▸ **PROBLEM STATEMENT**:
Look through the records below for the line with "neutral V_La (next". Return that line and each one after it up to and including the line with "P4/nmm BiOI(001) on", exactly.

▸ **INFORMATION SUPPLIED**:
..............................
Computed values

cubic BP, -1.5% uniaxial strain parallel to [111] by PET-OMat-S (machine-learned potential) => volume 11.6 Å³ per atom [measured: unstrained BP (F-43m): volume = 11.77 Å³/atom (diffraction)]
GaAlIn2O6 in R3, No. 146, +2.4% (0001) biaxial strain, out-of-plane dimension fixed by HSE06@PBE => calculated band gap 2.94 eV
GaB5N6 in P-62m, No. 189, (11-20) in-plane biaxial strain of -2.4% by LDA (remark: doubtful) => mean electron mass 0.92 electron masses
ordered Hf0.5Ti0.5N in R3m, No. 160 by PBE => volume 13.5 Å³ per atom
Ni, (111) in-plane biaxial strain of +1.6% by PBE => lattice constant a 3.543 Å, density 8.768 g/cm³, mean distance to the nearest neighbour 2.484 Å, shortest distance from Ni to its first shell of neighbours 2.484 Å, longest distance from Ni to its first shell of neighbours 2.526 Å, strain normal to the (111) plane -0.939 % [measured: unstrained Ni (Fm-3m): a = 3.524 Å (powder, standard reference value, from (222) reflection, X-ray diffraction); unstrained Ni (fcc, Fm-3m): density = 8.908 g/cm³]
rock-salt InTe by r²SCAN => density of states within about 0.2 eV of the Fermi level 0.473 states/eV per atom, mean Fermi velocity 9.558 10⁵ m/s
2H-WSe2, (0001) in-plane biaxial strain of -1.5% by GFN1-xTB (tight binding) => volume 18.4 Å³ per atom [measured: unstrained WSe2 (P63/mmc): volume = 20.26 Å³/atom (diffraction)]
Sn2NiPdAg4 in Pm, No. 6, (001) in-plane biaxial strain of +1% by revTPSS => density of states within about 0.2 eV of the Fermi level 0.400 states/eV per atom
compound & symmetry & functional & D$_{calc}$ [g/cm^3] & average nearest-neighbour interatomic distance [Å] & unit cell dimension a [Å] & lattice constant c [Å] & average distance from the Mo site to its 6 nearest neighbors [Å] \\
\hline
CHf$_{4}$MoN$_{4}$ & I4mm & r2SCAN & 12.75 & 2.218 & 3.176 & 22.67 & 2.255 \\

formula  symmetry  system  functional  remark  formation energy E_f [eV]
tetragonal ordered Ba₁.₅Ca₀.₅Mg  P4/mmm  neutral V_Ca, 24-atom cell, from the pure elements  DFT-HSE06  doubtful: it includes the strain energy of another functional's geometry  0.79
CaZnGe  P63/mmc  neutral Ca vacancy, 24-atom cell, from the pure elements  SevenNet-l3i5 (machine-learned potential)  -  2.62
Au3In2Sb  C2/m  neutral H interstitial, 36-atom cell, from the pure elements  r2SCAN+SOC  doubtful: it includes the strain energy of another functional's geometry  0.82
Ge4Si3C3  Cm  neutral Ge vacancy (next to 1 C), 30-atom cell, from the pure elements  MS-PBEl  doubtful: the cell's symmetry or starting geometry may have kept it from a lower structure  0.37
hexagonal Ga₃Pd₂RhMg₃  P-62m  neutral Rh_Ga, 27-atom cell, from the pure elements  DFT (LDA)  doubtful: it includes the strain energy of another functional's geometry  1.04
trigonal OsZrAs  P31m  neutral V_As (next to 3 Os and 6 Zr), 27-atom cell, from the pure elements  DFT-PBEsol  -  3.50
tetragonal YLa₂Mg  P4mm  neutral V_La (next to 8 La and 4 Mg), 32-atom cell, from the pure elements  SevenNet-0 (machine-learned potential)  -  0.75
trigonal HfTiCrN₃  P3m1  neutral V_Cr, 24-atom cell, from the pure elements  MACE-MPA-0 (machine-learned potential)  not the ground state  0.66
CaMg2LaAg4  R-3m  neutral La vacancy, 32-atom cell, from the pure elements  DFT-HSE06  doubtful: it includes the strain energy of another functional's geometry  1.39
monoclinic WNb₃SeTe₇  Cm  neutral Teᵢ, 36-atom cell, from the pure elements  TM  doubtful: it includes the strain energy of another functional's geometry  1.73
monoclinic FeHf₂Si₂  C2/m  neutral Heᵢ, 30-atom cell, from the pure elements  MACE-MPA-0 (machine-learned potential)  -  0.64
tetragonal Rh₃FeSc₄  I4/mmm  neutral V_Fe, 32-atom cell, from the pure elements  TM  doubtful: it includes the strain energy of another functional's geometry  0.55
DFT results

formula & theory & remark & result \\
\hline
SnS$_{2}$(0001)/TaBO$_{4}$(100) interface & r2SCAN+rVV10 & - & work of separation per unit area 0.317 J/m^2; smallest cross-interface atomic separation 3.08 angstrom; interfacial dipole energy -0.0207 eV \\
DyH$_{2}$(110)/YAlO$_{3}$(100) interface & r2SCAN+rVV10 & this method failed a lab check: work of separation & work of separation per unit area 1.83 J/m^2 \\
ScAuSn(110)/Li$_{2}$AgSb(110) interface & r2SCAN+rVV10 & - & work of separation per unit area 2.09 J/m^2; smallest cross-interface atomic separation 2.72 angstrom; interfacial dipole energy 0.324 eV \\
P63/mmc Os(10-10) on Fm-3m HfN(100), fit 2 & r2SCAN+rVV10 & - & work of separation per unit area 3.95 J/m^2; smallest cross-interface atomic separation 2.29 angstrom; ΔΦ (film relative to the substrate) 2.95 eV \\
P4/nmm BiOI(001) on P4/nmm LaSF(001) & r2SCAN+rVV10 & - & work of separation per unit area 0.451 J/m^2; smallest cross-interface atomic separation 3.55 angstrom; interfacial dipole energy -0.649 eV \\
V(110) on Y2O3(110) (bixbyite structure) & r2SCAN+rVV10 & this method failed a lab check: a work of adhesion's change between two substrates & interface separation energy 1.72 J/m^2; work of adhesion (lesser of the work of separation and twice the metal surface energy) 1.72 J/m^2; angle of contact 114 deg \\
Pt$_{3}$Ge(112)/MgO$_{2}$H$_{2}$(0001) interface, coincidence cell 2 & r2SCAN+rVV10 & this method failed a lab check: work of separation & work of separation per unit area 0.615 J/m^2 \\
La$_{2}$BiO$_{2}$(103)/Rb$_{2}$S(111) interface & r2SCAN+rVV10 & this method failed a lab check: work of separation & work of separation per unit area 0.409 J/m^2 \\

First-principles data

- Zn2HgCdS4 (P3m1), (0001) in-plane biaxial strain of -1.2%: Stillinger-Weber (force field) energy relative to the unstrained structure 2.887 meV per atom, average in-plane normal stress (+ tensile, − compressive) -1.736 GPa
- Ni2TaHf2Si3 (Cm), (001) in-plane biaxial strain of -2.4%, no out-of-plane cell relaxation: SevenNet-0 (machine-learned potential) energy relative to the unstrained structure 23.44 meV per atom, average in-plane normal stress (+ tensile, − compressive) -11.31 GPa
- InSc2YN4 (P2/m), shear strain of +1.5% between the [100] and [010] directions: r2SCAN+D3(BJ) energy relative to the unstrained structure 1.205 meV per atom, shear stress 2.077 GPa
- ScSb3Se2Te4, isolated sheet, uniaxial ΔL/L0 = +2.4% along the in-plane direction orthogonal to a shortest lattice vector: PBE energy relative to the unstrained structure 2.286 meV per atom, uniaxial stress (tension positive) 0.980 N/m
- CuAu-ordered GaAlAs2, (110) in-plane biaxial strain of -3%: PBEsol energy relative to the unstrained structure 15.81 meV per atom, average in-plane normal stress (+ tensile, − compressive) -3.751 GPa
- B2 ZrRu (Pm-3m), -2.4% biaxial strain in the (001) plane: PET-OMAD-S (machine-learned potential) energy relative to the unstrained structure 22.07 meV per atom, average in-plane normal stress (+ tensile, − compressive) -8.770 GPa
- AlIn4P5 (R3m), uniaxially strained by +2% along [0001], zero transverse strain: PET-OMat-S+D3(BJ) (machine-learned potential) energy relative to the unstrained structure 3.956 meV per atom, σ_uniaxial (tensile > 0) 2.581 GPa
- Ti2CSi (R-3m), (0001) in-plane biaxial strain of +1.6%: SevenNet-l3i5 (machine-learned potential) energy relative to the unstrained structure 5.381 meV per atom, average in-plane normal stress (+ tensile, − compressive) 4.003 GPa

First-principles data

NbSnO4 (space group P213) by r2SCAN -> mean atomic volume 14.7 Å3/atom
Li$_{2}$PtO$_{2}$ (space group No. 71) by PET-OMat-S (machine-learned potential) -> Tr(κ$_{L}$)/3 at 300 K 11.59 W/(m·K), average lattice thermal conductivity of the isotopically pure crystal at 300 K 11.67 W/(m·K)
Sr$_{2}$AgO$_{2}$Br (space group No. 166) by PET-MAD-S 1.6 (machine-learned potential) -> lowest Γ-point phonon frequency excluding acoustic modes (imaginary reported as negative) 54.07 cm⁻¹, Tr(κ$_{L}$)/3 at 300 K 4.487 W/(m·K), 300 K lattice thermal conductivity (LTC) transverse to the c axis 4.733 W/(m·K), c-axis lattice thermal conductivity at 300 K 3.994 W/(m·K), average lattice thermal conductivity of the isotopically pure crystal at 300 K 4.532 W/(m·K)
Bi$_{12}$SnO$_{20}$ (space group No. 197), -3.6% uniaxial deformation along [111], cell otherwise fixed by PBEsol -> theoretical E$_{gap}$ 2.13 eV [experimental value: unstrained Bi12SnO20 (I23): band gap = 2.86 eV (powder, 295 K, diffuse reflectance)]
AgGe (space group No. 63) by r2SCAN -> mass per unit volume 8.235 g cm⁻³, mean nearest-neighbour distance 2.742 Å, cell length a 2.975 Å, unit-cell edge length b 10.60 Å, lattice constant c 4.614 Å, mean Ge-site bond distance (CN = 7) 2.864 Å
BaAs$_{2}$P (space group No. 12) by PBEsol -> elastic-constant Debye temperature T$_{D}$ 238.8 K
SnSi2Ge3N8 (space group Pm) by LDA -> theoretical E$_{gap}$ 2.74 eV
GaBP$_{2}$ (space group No. 160), (10$\bar{1}$0) biaxial strain, ε = +1.5% by PBEsol -> E$_{strained}$ − E$_{unstrained}$ 5.482 meV atom⁻¹, average in-plane stress (σ$_{xx}$ + σ$_{yy}$)/2 (tensile > 0) 3.852 GPa
ZrAl$_{2}$ (space group No. 191) by HSE06 -> DOS within ~0.4 eV of E$_{F}$ 0.350 states/eV per atom, highest Γ-point phonon frequency of the simulation cell 414.4 cm⁻¹
Ta$_{2}$CrMn$_{2}$Fe (space group No. 12) by rVV10 -> magnetic moment per atom 0.54 μB/atom
Ag$_{2}$SnSb (space group No. 225) by PBEsol -> lowest Γ-point phonon frequency excluding acoustic modes (imaginary reported as negative) 71.38 cm⁻¹
AlN (space group P42/mnm), at 12 GPa by PBEsol -> mean atomic volume 10.3 Å3/atom [experimental value: AlN (P63mc) at ambient pressure: volume = 10.43 Å³/atom (diffraction)]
..............................
▸ **SOLUTION TO THIS TASK**:
tetragonal YLa₂Mg  P4mm  neutral V_La (next to 8 La and 4 Mg), 32-atom cell, from the pure elements  SevenNet-0 (machine-learned potential)  -  0.75
trigonal HfTiCrN₃  P3m1  neutral V_Cr, 24-atom cell, from the pure elements  MACE-MPA-0 (machine-learned potential)  not the ground state  0.66
CaMg2LaAg4  R-3m  neutral La vacancy, 32-atom cell, from the pure elements  DFT-HSE06  doubtful: it includes the strain energy of another functional's geometry  1.39
monoclinic WNb₃SeTe₇  Cm  neutral Teᵢ, 36-atom cell, from the pure elements  TM  doubtful: it includes the strain energy of another functional's geometry  1.73
monoclinic FeHf₂Si₂  C2/m  neutral Heᵢ, 30-atom cell, from the pure elements  MACE-MPA-0 (machine-learned potential)  -  0.64
tetragonal Rh₃FeSc₄  I4/mmm  neutral V_Fe, 32-atom cell, from the pure elements  TM  doubtful: it includes the strain energy of another functional's geometry  0.55
DFT results

formula & theory & remark & result \\
\hline
SnS$_{2}$(0001)/TaBO$_{4}$(100) interface & r2SCAN+rVV10 & - & work of separation per unit area 0.317 J/m^2; smallest cross-interface atomic separation 3.08 angstrom; interfacial dipole energy -0.0207 eV \\
DyH$_{2}$(110)/YAlO$_{3}$(100) interface & r2SCAN+rVV10 & this method failed a lab check: work of separation & work of separation per unit area 1.83 J/m^2 \\
ScAuSn(110)/Li$_{2}$AgSb(110) interface & r2SCAN+rVV10 & - & work of separation per unit area 2.09 J/m^2; smallest cross-interface atomic separation 2.72 angstrom; interfacial dipole energy 0.324 eV \\
P63/mmc Os(10-10) on Fm-3m HfN(100), fit 2 & r2SCAN+rVV10 & - & work of separation per unit area 3.95 J/m^2; smallest cross-interface atomic separation 2.29 angstrom; ΔΦ (film relative to the substrate) 2.95 eV \\
P4/nmm BiOI(001) on P4/nmm LaSF(001) & r2SCAN+rVV10 & - & work of separation per unit area 0.451 J/m^2; smallest cross-interface atomic separation 3.55 angstrom; interfacial dipole energy -0.649 eV \\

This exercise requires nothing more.